In the PLSR framework, the original predictor matrices X_nature and X_human are first decomposed into a set of orthogonal latent variables, denoted as T_nature and T_human. These latent variables are obtained as linear combinations of the original variables and are constructed to maximize the covariance with the response variable (NEP).

Specifically, the transformation can be expressed as follows:

$$Tnatrue=Xnatrue\times Wnatrue$$

(5)

$$Thuman=Xhuman\times Whuman$$

(6)

where W_nature and W_human are weight matrices derived during the PLSR iterative extraction process.

The regression coefficients (β₁, β₂) are then estimated by regressing the response variable Y (NEP) onto the latent variables T. The fitted values of NEP are subsequently reconstructed by projecting the latent variable space back to the original variable space through the estimated coefficients.

Therefore, expressions (5) and (6) are derived based on the regression relationship between the latent variable T and the response variable Y, rather than directly from the original predictor matrices X. This transformation effectively reduces multicollinearity and ensures that the extracted components capture the dominant explanatory variance. To address potential multicollinearity among climate variables (e.g., temperature, precipitation, and solar radiation), principal component analysis (PCA) was applied to transform the original correlated variables into a set of orthogonal components. This reduces redundancy and ensures the independence of predictors in subsequent analysis. For the natural factor matrix X_nature, latent variables X_nature are extracted via PLSR as intermediate representations. The regression between these latent variables and the target variable (NEP) forms the basis for estimating the regression coefficient β₁. The detailed transformation and derivation process is described as follows:

$${\beta }_1={({T^T}_{natrue}{T}_{natrue})}^{-1}{T^T}_{natrue}Y$$

(7)

$${\beta }_2={({T^T}_{human}{T}_{human})}^{-1}{T^T}_{human}Y$$

(8)

$$\epsilon =Y-\overline{Y}$$

(9)

$${\beta }_0=\overline{Y}-{\displaystyle \sum {\beta }_1}{\overline{T}}_i$$

(10)

▶ **WORK TO COMPLETE**:
a. According to the PLSR passage, why was principal component analysis applied to the climate variables?
b. List every climate variable that the PLSR passage names as an example.

▶ **MATERIAL SHOWN**:
Crystal & Space group & System & Theory & Remark & Result \\
\hline
fluorinated (-111) facet of m-ZrO$_2$ carrying 18.0 F per square nanometre & - & ligand transfer F* + AlCl(CH3)2 → Cl* + AlF(CH3)2, which hands Cl to a top Zr atom (originally bonded to 5 F and 3 O), in-plane supercell area: 1.33 nm2 & HSE06-D3(BJ)//r2SCAN+rVV10 & r2SCAN+rVV10 missed its lab check on barriers; a higher saddle may lie on the way; the barrier may be largely the molecule's release from another site; the starting site has a lower form; the surface is metastable, as it has a lower form & reaction barrier with respect to the adsorbed reactant 0.87 eV; transition state energy with respect to the separated reactants -0.74 eV; backward barrier from the adsorbed product state 0.73 eV \\
monoclinic HfO2 & P21/c & Te on O's site, on the O site with 3 Hf neighbours at a mean 2.08 Å, net spin 0 μB at charge +2 and 1 μB at charge +1 & DD-r2SCAN & it has rearranged away from the named sites; a lower electronic state was found; one charge is never the lowest (negative U); such barriers missed their lab check, and real ones can be far lower & Marcus electron-capture barrier, q = +2 0.25 eV \\
first transition state in the aqueous cleavage of the Zn-O bond of Zn(OH)(H2O)2-OZn(OH)(H2O)2 (a cluster model of an oxide of In, Ga, Zn or Sn, such as IGZO or ITO) by HCl & - & 3 further explicit waters, etchant at 1 mol/L, its parts already together, a path on which the metal first binds the new group; at this point: Zn-Cl forms and Zn-O breaks & B3LYP-D4/C-PCM & - & interatomic distance r(Zn-O) for the bond to the departing group 1.998 Å; imaginary-mode frequency ν$_i$ (magnitude) 82 cm-1; Zn-Cl distance (forming bond) 2.917 Å; angle between the forming bond and the leaving-group bond 101 deg \\
BaAg$_5$ & #191 & (10-11)-oriented single crystal, current in the (10-11) plane at 90° to [-12-10], completely diffuse boundary scattering at the surfaces & r2SCAN + a Boltzmann size-effect model & not checked against measurements; its bulk resistivity comes from a calculation that missed its lab check & thin-film resistivity at 295 K and 5 nm thickness 51.2 micro-ohm cm; thin-film resistivity at 295 K and 10 nm thickness 38.3 micro-ohm cm; thin-film resistivity at 295 K and 20 nm thickness 31.9 micro-ohm cm \\
polar orthorhombic (Pca21) HfO2 with Si on 6.25% of the cation sites and uncompensated vacancies on 3.12% of the O sites & - & stress-free, one quasi-random Hf30Si2O62 cell, lowest unconstrained path found for polarization reversal in 32 formula units & HSE06 on r2SCAN+rVV10 geometries & the saddle is unconfirmed & theoretical band gap (at the transition state) 2.21 eV \\
an isolated pair of neutral O and Sn atoms & - & lowest electronic state found, classical scattering by the repulsive part of the potential, by centre-of-mass energy & scalar-relativistic CCSD(T) & not checked against measurements & σ$_m$ at 100 eV 3.08 Å²; σ$_m$ at 300 eV 1.80 Å²; σ$_m$ at 1000 eV 0.891 Å²; σ$_m$ at 3000 eV 0.405 Å² \\
the gas-phase ligand exchange WH2Cp2 + AlH3 → WH3Cp + AlH2Cp & - & - & transition-state theory with Eckart tunneling on PBE0-D3(BJ)//ωB97X-D3(BJ) & not checked against measurements; in ωB97M-V at 300 °C it's limited by the products' separation, so only an upper bound; a ground state's spin is unsure; one step's saddle wasn't found in DFT; needs a change of spin, so may be far slower; strong spin-orbit coupling is left out & log10 of the singlet-channel high-pressure limiting rate coefficient in cm³ molecule⁻¹ s⁻¹ at 100 °C -38.6; log10 of the singlet-channel high-pressure limiting rate coefficient in cm³ molecule⁻¹ s⁻¹ at 200 °C -31.5; log10 of the singlet-channel high-pressure limiting rate coefficient in cm³ molecule⁻¹ s⁻¹ at 300 °C -26.7; log10 of the singlet-channel high-pressure limiting rate coefficient in cm³ molecule⁻¹ s⁻¹ at 400 °C -23.4 \\
initially bare diamond(100), with symmetric dimers (2×1), after adsorbing 23.7 O per nm² & - & 1.01 nm² cell & r2SCAN+rVV10 & a rebuilt layer, which a real surface needn't reach; from a provisional projection; r2SCAN+rVV10's magnetism here may be an artefact & baseline mean ICOHP per surviving C–C back bond, prior to modification, surface C that goes on to bond 1 added O -11.26 eV; bond-averaged ICOHP for intact back bonds from surface C with 1 added O to neighboring C, after modification -10.74 eV \\
clean germanium (001) 2×1 surface under an equibiaxial in-plane strain of −1.5% & - & reaction SiHCl3(g) → SiHCl2* + Cl* (dissociative adsorption; the two halves go to the two atoms of one dimer) at whichever two nearby dimer atoms give the lowest path (bare Ge and bare Ge), 2.48 nm² simulation cell & r2SCAN+rVV10 & - & ZPE shift of the forward reaction barrier, from the adsorbed state -0.02 eV; ZPE correction to the apparent activation barrier, measured from the separated reactants -0.01 eV; ZPE contribution to the adsorption energy of the precursor state before reaction 0.01 eV; ZPE contribution to the overall reaction energy, from the separated reactants to the product 0.01 eV \\
gaseous InMeEt & - & name: ethyl(methyl)indium & B2GP-PLYP-D3(BJ)//ωB97X-D3(BJ) & not checked against measurements & first vertical ionization energy 6.64 eV; adiabatic IE 5.71 eV; electron affinity at the fixed neutral geometry 0.79 eV; EA_ad 1.24 eV; anion VDE 1.46 eV \\
the reaction Ru(OH)* + H* → Ru* + H2O* on Ru(10-11) & - & - & optB88-vdW//rev-vdW-DF2 & this method puts whole depositions too far uphill & ΔE$_{rxn}$ (species adsorbed separately) 0.94 eV \\
CoSi & #198 & P substitutional on Si (PSi) & DFT-PBEsol & not checked against measurements & formation energy relative to the most stable P site in the extreme Co-rich limit, where a native defect has zero formation energy 0.00 eV; formation energy relative to the most stable P site in the extreme Si-rich limit, where a native defect has zero formation energy 0.00 eV; formation energy relative to the most stable P site, at the midpoint of the chemical potential range 0.00 eV \\
the reaction PH* → H* + P* on Si-terminated PtSi(011) (axes b < a < c) & - & - & RPBE//rev-vdW-DF2 & - & activation energy (E$_a$) relative to the adsorbed reactant state 0.57 eV \\
TaP & #109 & suspended 0.6 nm diameter [100]-oriented nanowire, periodic Ta$_3$P$_3$ cell of 6 atoms, current parallel to the wire, at 300 K & PBEsol on rescaled r2SCAN geometries & not checked against measurements & conductance in the ballistic limit (Fermi energy shifted by -0.2 eV) 5.00 G₀; conductance in the ballistic limit (Fermi energy shifted by -0.1 eV) 5.00 G₀; conductance in the ballistic limit (Fermi energy shifted by +0.1 eV) 4.99 G₀; conductance in the ballistic limit (Fermi energy shifted by +0.2 eV) 4.78 G₀ \\
sapphire (Al$_2$O$_3$) & - & vacant O site complexed with a vacant O site (VO–VO), global-minimum configuration found for each charge state & DFT-r2SCAN & not checked against measurements & (0/+) level relative to the valence band maximum 3.57 eV; linear pressure coefficient of ε(+1/0) − E$_{VBM}$ -13 meV/GPa; ∂(E$_{CBM}$ − ε(+1/0))/∂P 62 meV/GPa \\
coherent epitaxial V film on Al(110) & - & - & DFT-PBEsol & the same calculation in r2SCAN+rVV10 missed its lab check on wetting; a layer relaxed to another structure in this method & energy per atom to add ML 2, referenced to strain-free bulk metal 0.38 eV; energy per atom to add ML 3, referenced to strain-free bulk metal -0.36 eV \\
hexagonal ZnO (P63mc) with H substituting for 6.25% of the O atoms (2.6×10²¹ cm⁻³) & - & periodically repeated neutral impurity with 3m point symmetry, at the pure host's r2SCAN lattice constants, SOC not included & TASK on r2SCAN geometries & not checked against measurements; another form is close in energy, and other methods may prefer it & free electrons per dopant 1 \\
gaseous BCl2(NHtBu) & - & name: (tert-butylamino)dichloroborane & r2SCAN-D4//ωB97X-D3(BJ) & not checked against measurements & adiabatic IE 9.01 eV \\
a-InGaZnO (In:Ga:Zn = 1:1:2) & - & H atom (neighbours Zn at 1.76 Å (which has 4 O); nearest O at 2.31 and 2.54 Å) with the most spin in its sphere at interstitial H (charge 0; as H on metal; nearest metals Zn at 1.8 Å, Zn at 2.4 Å, Zn at 2.4 Å, Zn at 2.7 Å and Zn at 3.1 Å) & HSE06 on r2SCAN geometries & a learned potential made the glass; this form is never the stable one in HSE06 & s-projected atomic spin population (PAW sphere) 0.273 electrons \\
rock-salt ZrN & Fm-3m & In on Zr's site & DFT-PBEsol & not checked against measurements & defect relaxation volume 2.0 Å3; biaxial strain coefficient of the formation energy, (001) plane, tensile strain positive -54 meV/%; strain coefficient of the formation energy for uniaxial stress along [100], tension positive -23 meV/% \\
a parallel bilayer of InSe in AbbA BccB stacking & - & under a vertical pressure of 4 GPa, sites lettered from the bottom, anions in capitals & r2SCAN+rVV10 & not checked against measurements & interlayer gap Δz between the interfacial atomic planes 2.656 Å; out-of-plane potential difference (top minus bottom, in vacuum) -5.8 mV; interlayer shear mode (SM) frequency for rigid layers 23.0 cm-1; layer-breathing mode (LBM) frequency for rigid layers 40.7 cm-1; average electrostatic potential at the top-layer atoms relative to the bottom-layer atoms -5.5 mV; electron transfer between the layers (positive when the upper layer gains electrons) 0.83 ×10¹² cm⁻² \\
gas-phase proton-transfer reaction SiCl(CH$_3$)$_3$ + CH$_3$OH → Si(CH$_3$)$_3$(OCH$_3$) + HCl & - & - & ωB97M-V//ωB97X-D3(BJ) & - & ΔH$_r$(T = 298 K) 5.0 kJ mol⁻¹; Gibbs free energy of the products relative to the reactants at 100 °C and 1 bar 8.8 kJ mol⁻¹; Gibbs free energy of the products relative to the reactants at 200 °C and 1 bar 10.2 kJ mol⁻¹; Gibbs free energy of the products relative to the reactants at 300 °C and 1 bar 11.6 kJ mol⁻¹; Gibbs free energy of the products relative to the reactants at 400 °C and 1 bar 13.0 kJ mol⁻¹ \\
a-InGaZnO (In:Ga:Zn = 1:1:4) & - & Ga atom (bonded to 5 O; 3.71 Å from the defect) at an O vacancy (charge 0; the missing O was bonded to 1 In and 3 Zn; nearest metals Zn at 1.5 Å, Zn at 1.7 Å, Zn at 1.8 Å, In at 2.3 Å and Zn at 3.3 Å) & DFT-r2SCAN & such values missed their lab check; a learned potential made the glass & nuclear quadrupole coupling constant C_Q of ⁷¹Ga -13.3 MHz; quadrupolar asymmetry 0.59 \\
the gas-phase dissociation TaF5(PH3) → TaF5 + PH3 & - & - & PBE0-D3(BJ)//ωB97X-D3(BJ) & not checked against measurements & 0 K bond dissociation energy 0.58 eV \\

▶ **RESULTS FOR EACH TASK**:
a. Principal component analysis was applied to address possible multicollinearity among the climate variables. It turns the original correlated variables into a set of orthogonal components. This reduces redundancy and ensures that the predictors are independent in the later analysis.

b.
- Temperature
- Precipitation
- Solar radiation